As a rough guideline, a special issue should be a collection of 5–10 targeted (often commissioned) articles, including a lead article or 'perspectivizing' introduction by the editor(s), with a maximum length of 100,000 words for the entire special issue. However, no strict format is prescribed and editors are welcome to propose novel formats (for example, articles may be followed by responses from others). All articles submitted for a special issue will be subjected to the same rigorous quality and reviewing standards as regular submissions to English Language and Linguistics. The issue's editor(s) will collaborate closely with one of the regular editors of the journal during the reviewing stage and when deciding upon the ultimate selection of papers to be published.

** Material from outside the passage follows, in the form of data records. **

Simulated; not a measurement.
{"formula": "CeCoGa", "space_group": "C2/m", "property": "Bader charges", "method": {"name": "r²SCAN, with Bader's analysis of the density", "program": "our DFT code", "known_error": "In our tests on over 100 crystals, our DFT code's and VASP's mean charges of an element differed by 0.01 e in the median, and by about 0.3 e at most, in perchlorates, where our DFT code's match a calculation with all the electrons."}, "notes": ["A Bader charge is not an oxidation state: in a salt it's usually smaller, and in an alloy it also counts how the atoms share the space.", "Our own script averages the atoms' charges, and gives any maximum of the density on a bond between two like atoms of a non-metal or metalloid to those atoms.", "Electrons between the atoms, as in an electride, count as an atom's unless the density has a maximum there.", "The remaining notes are on the crystal's structure and ground state.", "r²SCAN leaves the 4f electron of trivalent Ce at the Fermi level, which can make an insulator a metal. A partly filled 4f shell has several states in r²SCAN, and a calculation can end in one that is up to 0.1 eV per atom above the lowest."], "caution": "The crystal's structure or ground state is in some doubt; see the notes after the results.", "values": {"mean_charges_e": {"Ce": 1.07, "Co": -0.65, "Ga": -0.42}, "mean_basin_volumes_Å3": {"Ce": 20.5, "Co": 15.0, "Ga": 19.0}}, "structure": {"cell": {"a": 11.196, "b": 4.409, "c": 4.667, "beta": 109.19}, "sites": [["Ce", "4i", 0.1292, 0, 0.3504], ["Co", "4i", 0.1878, 0, 0.8287], ["Ga", "4i", 0.4154, 0, 0.1673]], "relaxed_in": "r²SCAN", "starting_structure": "a calculated one from the Materials Project"}, "ground_state": {"method": "r²SCAN", "program": "our DFT code", "energy_above_hull_meV_per_atom": 0, "magnetic_order": "none"}, "notes_on_the_results": {"notes": ["The remaining notes are on the crystal's structure and ground state.", "Learned potentials relaxed some other structures of this formula and put them higher, and DFT didn't calculate them, so one may still be lower."]}, "run_times": {"this_property": ["Our DFT code, r²SCAN single point with Bader charges (6 atoms, 864 k-points): 93 s on 4 vCPUs (AMD EPYC)."]}}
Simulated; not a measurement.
{"formula": "Rh2FeSi", "space_group": "Cmcm", "property": "magnetic ground state among collinear orders", "method": {"name": "r²SCAN", "program": "dft", "known_error": "On metals of V to Ni other than oxides and halides in our tests, it told rightly whether a magnet has a net moment or is an antiferromagnet in 82 of 96, made strong magnets' net moments 14% too large on average, and gave moments to 13 of 22 that have no magnetic order. Its competing phases and elements may have used any of our builds. Put on one zero, their energies agreed within 0.13 meV per atom in nine of ten, but about one magnetic run in fifty ended in another state."}, "notes": ["The moments are spins alone, and a site's is that within a sphere whose radius is about 0.4 of its atom's shortest bond.", "Moments that are too large can reverse the polarisation's sign, as they do in iron.", "r²SCAN puts the magnetic metals Cr, Fe and Co too low in energy beside many of their compounds, so one that has been made can seem unstable, most of all where that element is among its competing phases.", "In our tests r²SCAN made most magnetic metals' net moments too large, a few by over half. A weak moment can be several times too large, and even a large one may not be real."], "caution": "Some of these results are doubtful; see the notes after them.", "values": {"magnetic_order": "ferromagnetic", "kind_of_order_is_decided_in_this_method": false, "net_moment_μB_per_formula_unit": 4.03, "magnetisation_T": 0.89, "site_moments_μB": {"Rh": 0.4, "Fe": 3.38}, "spin_polarisation_at_fermi_level_percent": -33, "list_of_orders": [{"order": "parallel spins", "energy_meV_per_magnetic_atom": 0}, {"order": "spins opposed in none of the Fe–Fe pairs at 2.86 Å, none at 3.54 Å and all at 5.50 Å", "energy_meV_per_magnetic_atom": 7.3}, {"order": "spins opposed in none of the Fe–Fe pairs at 2.86 Å, half at 3.54 Å and none at 5.50 Å", "energy_meV_per_magnetic_atom": 53}, {"order": "spins opposed in half of the Fe–Fe pairs at 2.86 Å, none at 3.54 Å and 1/4 at 5.50 Å", "energy_meV_per_magnetic_atom": 74}, {"order": "spins opposed in all of the Fe–Fe pairs at 2.86 Å, all at 3.54 Å and half at 5.50 Å", "energy_meV_per_magnetic_atom": 83}]}, "structure": {"cell": {"a": 2.852, "b": 10.611, "c": 6.994}, "sites": [["Rh", "8f", 0, 0.13, 0.0372], ["Fe", "4c", 0, 0.474, 0.25], ["Si", "4c", 0, 0.7494, 0.25]], "relaxed_in": "r²SCAN", "starting_structure": "a calculated one from the Alexandria database"}, "ground_state": {"method": "r²SCAN", "program": "dft", "energy_above_hull_meV_per_atom": 76}, "notes_on_the_results": {"notes": ["By their coarse meshes of k-points, the list's energies can be several meV off.", "The polarisation is averaged over about 0.1 eV, and is negative since it favours the minority spin.", "Another structure of this formula, one built by analogy with a form of Rh₂FeSn, in space group I4/mmm, lies 26 meV per atom below the crystal.", "The magnetic order is undecided, since the lowest states are too close to rank with confidence. One of them has opposed spins and no net moment, and the values are for another.", "This is the lowest state found from 13 collinear starts. The list's distances and energies, per Fe, are from rougher runs with fewer k-points, on the structure relaxed from parallel spins. With the two compared states relaxed and with the full k-points, the best other state lies within 0.1 meV per Fe of it. The list leaves out further states, from +79 up."]}}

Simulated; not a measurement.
{"formula": "CsTlGeBr4", "space_group": "I4mm", "property": "spin–orbit splittings at the band edges", "method": {"name": "r²SCAN with spin–orbit coupling", "program": "dft", "known_error": "In our tests on 11 semiconductors with no atom heavier than tellurium, r²SCAN's split-off energies were typically 5% under the measured ones (in Carrier and Wei, arXiv:cond-mat/0403409), while its gaps are usually too narrow, and its spin splittings have had only one test against measurement (Sakano et al., arXiv:1205.3005)."}, "notes": ["The bands, and so the gap, were made self-consistent with spin–orbit coupling, with no atom moved.", "Coordinates of k are in the reciprocal axes of the conventional cell.", "The remaining notes are on the crystal's structure and ground state.", "Without spin–orbit coupling, the gap in r²SCAN+rVV10 of a halide of Tl or Pb is typically about 10% too narrow."], "values": {"r²SCAN_gap_without_the_coupling_eV": 1.29, "r²SCAN_gap_with_the_coupling_eV": 1.22, "valence_top_at": "zone-boundary point k = (0.5, 0.5, 0.5)", "conduction_bottom_at": "zone-boundary point k = (0.5, 0.5, 0)", "valence_spin_splitting_meV": 0, "conduction_spin_splitting_meV": 0, "conduction_spin_splitting_coefficient_α_eV_Å": 0.27}, "structure": {"cell": {"a": 5.415, "c": 17.155}, "sites": [["Cs", "2a", 0, 0, 0], ["Tl", "2a", 0, 0, 0.2827], ["Ge", "2a", 0, 0, 0.6473], ["Br", "2a", 0, 0, 0.4659], ["Br", "2a", 0, 0, 0.7988], ["Br", "4b", 0, 0.5, 0.1467]], "relaxed_in": "r²SCAN+rVV10", "starting_structure": "a calculated one from the Alexandria database"}, "ground_state": {"method": "r²SCAN+rVV10", "program": "dft", "energy_above_hull_meV_per_atom": 54, "magnetic_order": "none"}, "notes_on_the_results": {"notes": ["Without the coupling, neither edge is a threefold level that lies clear of the other bands, so no split-off energy is given.", "Spins at the valence edge: the band's two branches lie within 1 meV of each other. The edge is a valley away from the k-points at which time reversal makes them meet, so it has no linear coefficient. Of such points the band comes nearest to the edge at the zone-boundary point k = (0.5, 0.5, 0), 9.6 meV lower, near which its branches part by 2αk, with α of 0.36 eV Å along [1 1 0], 0.14 along [1 −1 0], and next to nothing at right angles to both.", "Spins at the conduction edge: the band's two branches lie within 1 meV of each other. Near the zone-boundary point k = (0.5, 0.5, 0) they part by 2αk, with a linear coefficient α of 0.27 eV Å along [1 1 0], 0.17 along [1 −1 0], and next to nothing at right angles to both. The spins turn the opposite way to k as k goes round the point, in Dresselhaus's pattern. Their component along any one axis makes up at most 71% of their squared length, with each direction of k weighted by its splitting squared. The points that are equivalent to it, or nearly, have other axes, and over them all the share is 50%. Rashba's pattern makes up 4% of the spins' squared length, with the same weights."]}, "run_times": {"this_property": ["r²SCAN single point, 2 runs (7 atoms): 8 s (36 k-points) and 13 s (147 k-points) on 4 vCPUs (Intel Xeon).", "r²SCAN single point with band energies, 6 runs (7 atoms, 36 k-points): from 10 s (bands at 7 k-points) to 21 s (bands at 50 k-points) on 4 vCPUs (Intel Xeon), summing to 78 s.", "r²SCAN+SOC single point with band energies (7 atoms, 36 k-points, with a search for the band edges over many further k-points): 26 s on 16 vCPUs (Intel Xeon).", "Together these used 14 vCPU-minutes."]}}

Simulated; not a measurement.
{"formula": "FeRhPtGa", "space_group": "I-4m2", "property": "band gap", "method": {"name": "HSE06, without phonons or spin–orbit coupling", "program": "dft", "known_error": "In our tests HSE06 closed several narrow gaps, of up to 0.3 eV, and an optical one of 0.75 eV. A zero can also be false where the real crystal has a lower symmetry."}, "notes": ["The remaining notes are on the crystal's structure and ground state.", "r²SCAN puts the magnetic metals Cr, Fe and Co too low in energy beside many of their compounds, so one that has been made can seem unstable, most of all where that element is among its competing phases.", "r²SCAN can give a metal moments that are too large, or that the real one lacks, and can choose the wrong order."], "values": {"band_gap_eV": 0.0}, "structure": {"cell": {"a": 3.997, "c": 6.94}, "sites": [["Fe", "2a", 0, 0, 0], ["Rh", "2c", 0, 0.5, 0.25], ["Pt", "2d", 0, 0.5, 0.75], ["Ga", "2b", 0, 0, 0.5]], "relaxed_in": "r²SCAN", "starting_structure": "a calculated one from the Alexandria database"}, "ground_state": {"method": "r²SCAN", "program": "dft", "energy_above_hull_meV_per_atom": 9, "band_gap_eV": 0.0, "band_gap_with_spin_orbit_eV": 0.0, "magnetic_order": "ferromagnetic"}, "notes_on_the_results": {"notes": ["Neither spin has a gap at the Fermi level in HSE06.", "The remaining notes are on the crystal's structure and ground state.", "The crystal's relaxation began in space group F-43m with 4 atoms in the primitive cell, and didn't keep that symmetry."]}, "run_times": {"this_property": ["HSE06 single point with band energies (4 atoms, 245 k-points, bands at 14 k-points, spin-polarised): 19 s on 16 vCPUs (AMD EPYC).", "HSE06 single point (4 atoms, 245 k-points, spin-polarised): 14 s on 16 vCPUs (AMD EPYC).", "Together these used 8.8 vCPU-minutes."]}}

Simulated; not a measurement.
{"formula": "Y6AgAl5", "space_group": "Cmmm", "property": "plasma frequency and Fermi velocity", "method": {"name": "r²SCAN", "program": "The DFT code and BoltzTraP2 26.3.1", "known_error": "In our tests on 28 metals, its plasma frequencies missed the measured ones by 13% in the median and were mostly too high, most of all in the magnets Fe and FeSn, at 1.7 and 2.6 times the measured."}, "notes": ["BoltzTraP2 interpolated the bands from 847 irreducible k-points. The sums over the Fermi surface are at 300 K, without spin–orbit coupling. The plasma frequency is Drude's, unscreened. All electrons are taken to have one mean free path λ, which isn't calculated. Correlations that make electrons heavier are left out."], "structure": {"cell": {"a": 5.111, "b": 15.338, "c": 7.238}, "sites": [["Y", "4k", 0, 0, 0.2498], ["Y", "8n", 0, 0.3337, 0.2496], ["Ag", "2b", 0.5, 0, 0], ["Al", "2c", 0.5, 0, 0.5], ["Al", "4i", 0, 0.1647, 0], ["Al", "4j", 0, 0.1669, 0.5]], "relaxed_in": "r²SCAN", "starting_structure": "a calculated one from the Alexandria database"}, "values": {"plasma_frequency_eV": 2.79, "rms_fermi_velocity_1e5_m_per_s": 3.96, "resistivity_times_mean_free_path_1e-16_ohm_m2": 26.4, "lowest_plasma_frequency_eV": 2.71, "highest_plasma_frequency_eV": 2.86, "resistivity_times_mean_free_path_along_best_axis_1e-16_ohm_m2": 24.9, "resistivity_times_mean_free_path_along_worst_axis_1e-16_ohm_m2": 28.4}, "ground_state": {"method": "r²SCAN", "program": "dft", "energy_above_hull_meV_per_atom": 32, "magnetic_order": "none"}, "notes_on_the_results": {"notes": ["The plasma frequency is 2.86 eV along a, 2.81 along b and 2.71 along c, with a root mean square of 2.79. On their own k-mesh, these sums have 0.45 states per eV and atom at the Fermi level.", "The resistivity times λ is 24.9 × 10⁻¹⁶ Ω m² along a, 26.1 along b and 28.4 along c, with a harmonic mean of 26.4."]}, "run_times": {"this_property": ["r²SCAN single point with band energies, 7 runs (12 atoms, 160 k-points): from 9 s (bands at 60 k-points) to 27 s (bands at 847 k-points) on 16 vCPUs (AMD EPYC), summing to 1.9 min.", "BoltzTraP2, band interpolation and Boltzmann transport, 4 runs (12 atoms, 6 bands): from 3 s (60 irreducible k-points) to 4 s (847 irreducible k-points) on 4 vCPUs (AMD EPYC), summing to 13 s.", "Together these used 31 vCPU-minutes."]}}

The deadline for the first drafts of articles is expected to be around 1 July 2023, and the final revised versions of all articles in the special issue must be submitted by 1 March 2024 at the latest (to be ready for publication in the second issue of the year).

Proposals for a possible special issue should be no longer than 4 pages, including:

- information on the relevance of the topic and on what makes it attractive to the international English Linguistics community

- the special expertise of the editor(s)

- a preliminary list of contributors

- potentially, short abstracts of the papers (c. 50–75 words)

 

Please send proposals by 15 November 2022 to the following email address:

ellsubmissions@cambridge.org.

This will distribute the proposal to all three editors of ELL. Feel free to contact any or all of the journal editors in advance of this deadline if you have any queries about any of this. The journal editors would encourage those thinking of submitting a proposal to contact them to discuss it.

Journal editors:

Laurel Brinton (brinton@mail.ubc.ca)

Patrick Honeybone (patrick.honeybone@ed.ac.uk)

Bernd Kortmann (bernd.kortmann@anglistik.uni-freiburg.de)

The next International Society for the Linguistics of English Summer School will take place between 4th and 8th July 2022. The meeting will address the theme: The Empire Speaks Back in a Postcolonial Dialect: Decolonising English Linguistics for the 21st Century. The ISLE summer school 2022 will be hosted by Prof. Karen Corrigan (current ISLE President). For more information see https://www.isle-linguistics.org/activities/isle-summer-school/ and https://blogs.ncl.ac.uk/islesummerschool2022/

The deadline for application to the Richard M. Hogg Prize is on March 31, 2022. For further information see https://www.isle-linguistics.org/activities/richard-m-hogg-prize

As of June 2021, Mirka Honkanen has taken on the role of ISLE treasurer. The society is very grateful to Jakob Leimgruber for his dedicated work for the society!

The 2021 Richard M. Hogg Prize was awarded to James Stratton for his paper entitled "Where did wer go? Lexical variation and change in third-person male adult noun referents in Old and Middle English". 

Rhys Sandow received an honorable mention for "Interpreting identity effects in sociolinguistic variation and change: The role of identity in the usage and recognition of Anglo-Cornish dialect lexis".

As of October 2020, Sofia Rüdiger has taken over as new webmaster of the ISLE site. Many thanks to Thorsten Brato for his years of service to the ISLE community!

The 2020 Richard M. Hogg Prize was awarded to Raquel Romasanta for her paper entitled "Negation as a predictor of clausal complement choice in World Englishes". 

Maryam Nasseri received an honorable mention for "Is postgraduate English academic writing more clausal or phrasal? Syntactic complexification at the crossroads of genre, proficiency, and statistical modelling".